STEP2: Find the confidence interval of the search time.
a. From the worksheet, go to “Stat -> Z Stats (or T Stats)-> One Sample -> With data”. Choose Z stats or T stats according to your answer in question 1.
b. Select column “Search Time (Second)” by clicking it. Under “Perform” select “Confidence interval”. Input the level you chose in question 1. Click “Compute!”.
c. Fill in the following table with the output. Round numbers in two decimal places.
95% confidence interval results: μ : mean of search time
|
Variable |
n |
Sample Mean |
Std. Err. |
L. Limit |
U. Limit |
|
Search Time |
|
|
|
|
|
3. Write a complete interpretation of this confidence interval:
4. Based on the confidence interval, can you conclude that the average search time is more than 0.2 seconds? Explain.
Part 3. Use StatCrunch to perform a hypothesis test.

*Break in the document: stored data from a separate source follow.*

A fitted model's guesses for known or invented materials (not simulated directly):

ML-r2SCAN gives Ni₃Rh₃Al₂ in R3m, rhombohedral an estimated E_gap of 0.00 eV.
ML-r2SCAN predicts that Mn₂NbGa in Fm-3m, cubic has an estimated E_gap of 0.00 eV.
ML-r2SCAN+rVV10 gives CsCaBr3 in Pnma an estimated E_gap of 5.28 eV.
ML-r2SCAN gives Sc₃Mg₂Hf₂ in Cmmm, orthorhombic an estimated E_gap of 0.00 eV.
ML-r2SCAN+rVV10 predicts that Co₃Sb₁₅TeAs₃Au₆S₆ in P3, trigonal has an estimated E_gap of 0.00 eV.
ML-r2SCAN predicts that BaAu₉Sb₂ in R-3m, rhombohedral has an estimated E_gap of 0.00 eV.
ML-r2SCAN predicts that MnPd9Sn2 in I-43m has an estimated E_gap of 0.00 eV.
ML-r2SCAN predicts that Ba2Ca6NiZn in Fm-3m has an estimated E_gap of 0.00 eV.
ML-r2SCAN gives Na₉Li₃Cl₈O₈ in Ibca, orthorhombic an estimated E_gap of 2.36 eV.
ML-r2SCAN+rVV10 gives GdYB₆H₂O₃ in I-4, tetragonal an estimated E_gap of 1.16 eV.
ML-r2SCAN gives Li₂SnS₃ in I4₁/amd, tetragonal an estimated E_gap of 1.49 eV.
ML-r2SCAN+rVV10 gives ScMg₃Ir₄BiSe₃ in P-43m, cubic an estimated E_gap of 0.00 eV.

Predictions of a model fitted to DFT for materials that may not exist.

- Ga0.5In0.5Sb/In0.6875Al0.25Ga0.0625As0.5P0.5 heterostructure (substrate: InAs0.8125Sb0.1875(001)): ML-HSE06+SOC (remark: this method failed a lab check) ΔEc (In0.6875Al0.25Ga0.0625As0.5P0.5 relative to In0.5Ga0.5Sb) -0.3 eV
- barium molybdenum fluoride (BaMoF7) [P21/c, #14]: ML-r²SCAN+U (remark: without LO-TO splitting) ω_max(Γ) 658 cm-1
- iron manganese silicide (Fe2MnSi) [Ama2, #40], (100) surface plane: an ML model of the study of adsorption in HSE06+D4 (starting from r²SCAN's structures) ΔE_ads of H (HSE06-D4) -0.9 eV
- Ba6Sr3La2YSb9 [P21, #4], (20-1) surface plane: ML-r²SCAN+rVV10 surface energy per unit area 0.7 J/m²
- K2Ge(PO4)2 [P-3, #147]: ML-r²SCAN electron effective mass m* 0.6 m0
- a-Ge–Te–Se (27 at.% Ge, 62 at.% Te and 11 at.% Se): ML-r²SCAN+D3 (remark: a learned potential made the glass) energy of formation per atom 0.0 eV per atom
- CaCd2O3 [P-3m1], interstitial Ca: ML-r²SCAN with HSE06 band edges (remark: further charges may be stable) transition level ε(+1/0) measured from the VBM 2.4 eV
- a-Pb0.69Te0.31Ox: ML-r²SCAN+rVV10 (remark: a learned potential made the glass) modulus of elasticity in tension 29 GPa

Estimates, from a fitted model

Columns: ML-estimated enthalpy of formation ΔH_f [eV atom⁻¹]; ML-estimated polycrystalline bulk modulus [GPa]; ML-estimated thermal conductivity [W/(m K)]; ML-estimated elastic modulus E [GPa]
RbCaN: -0.48, 40, 2.51, 42.6
Li₃MgPO₅: -2.80, 79, 3.40, 120
Cu(GaO₂)₂: -1.85, 180, 6.2, 194
Se₃.₄Li₁₃.₆Si₄: -0.69, 32, 1.62, 62
Yb₅Sn₃: -0.76, 47, 1.37, 68
Eu2Tm9Mg8Ga6: -0.42, 54, 2.87, 82
Te₁.₇₇Co₀.₄Rh₀.₆ (P3̄m1, No. 164): -0.32, 60, 12.6, 73
SrLu₂O₄ (strontium lutetium oxide): -3.66, 130, 2.58, 177
MnP₂O₇: -2.22, 62, 5.4, 128
Al₀.₇Zr₀.₃Ru: -0.68, 200, 37.5, 251
Cs5Mn2I9: -1.45, 10, 0.57, 13.6
CaI₂(H₂O)₂ (P2₁/c, No. 14): -1.34, 18, 1.23, 22.1
Li₅NbO₅: -2.51, 90, 2.69, 155
CsBe₂SbTe₄: -0.52, 20, 0.97, 29.8
AgAs₃O₉: -1.11, 61, 6.1, 84
CoAu: 0.10, 170, 45.1, 145
LaSBr (lanthanum sulfide bromide): -2.46, 48, 1.09, 56
TeH₂: 0.10, 8, 4.76, 11.8
FeCu8GeSe7: -0.26, 72, 1.20, 71
K₀.₈₅Cs₀.₁₅I: -1.70, 12, 1.38, 14.2
MgPdBr₂Cl₂: -1.22, 17, 1.58, 22.4
YbSi4Co: -0.50, 120, 14.5, 184
Sr₂TaAs₃: -0.96, 44, 1.65, 58
AlNi2Sn: -0.42, 140, 36.3, 130
Sr₃WN₄: -1.09, 72, 2.85, 84
Na2GePb3O9: -1.36, 80, 2.51, 89
Ag₂MoS₄ (Fd3̄m, No. 227): -0.35, 24, 1.08, 26.0
Zr₂Pt: -0.83, 140, 9.3, 98
CdCs₅I₁₆Tb₃: -1.63, 13, 0.335, 17.9
Ba₃HgMo₃O₁₃: -2.41, 58, 1.58, 62
TmIS (R3̄m, No. 166): -2.06, 26, 2.14, 38.8
Lu(AsS₂)₂: -0.87, 30, 1.46, 42.7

5. Choose a significance level α=_______. The commonly used levels include 0.01, 0.05, and 0.10. Based on the sample size, which hypothesis test should you use, Z test or T test? _______________.
6. We want to test the claim that the average search time is actually more than 0.2 seconds. What are the hypotheses? Denote the mean of search time by μ.
Ho:
Ha:
7. Perform the hypothesis test in StatCrunch.
d. Back to the worksheet, go to “Stat -> Z Stats (or T Stats)-> One Sample -> With data”. Choose Z stats or T stats according to your answer in question 5.
a. Select column “Search Time (Second)” by clicking it.
b. Under “Perform”, select “Hypothesis Test”. Input the null mean and select the sign for the alternative according to the Ho and Ha in question 6. Click “Compute!”.
c. Fill in the following table with the output. Round numbers in two decimal places.
Hypothesis test results: μ : mean of search time
|
Variable |
n |
Sample Mean |
Std. Err. |
Z-Stat/T-Stat |
P-value |
|
Search Time |
|
|
|
|
|
8. Based on the p-value, at the significance level that you chose in question 5, what is your decision, to reject Ho or not to reject Ho? Explain.
9. Write a complete conclusion of the hypothesis test.
Part 4. Use StatCrunch to check conditions of inferential procedures.
10. Create a dotplot of search times in StatCrunch by the following steps:
a. Go to “Graph->Dotplot”.
b. Select column “Search Time (Second)” by clicking it. Click “Compute!”.
Briefly describe the shape of the dotplot. Is the shape close being Normal?
11. Considering the sample size and the data distribution shown in the dotplot, do you think it is appropriate to use the previous confidence interval and hypothesis test procedure?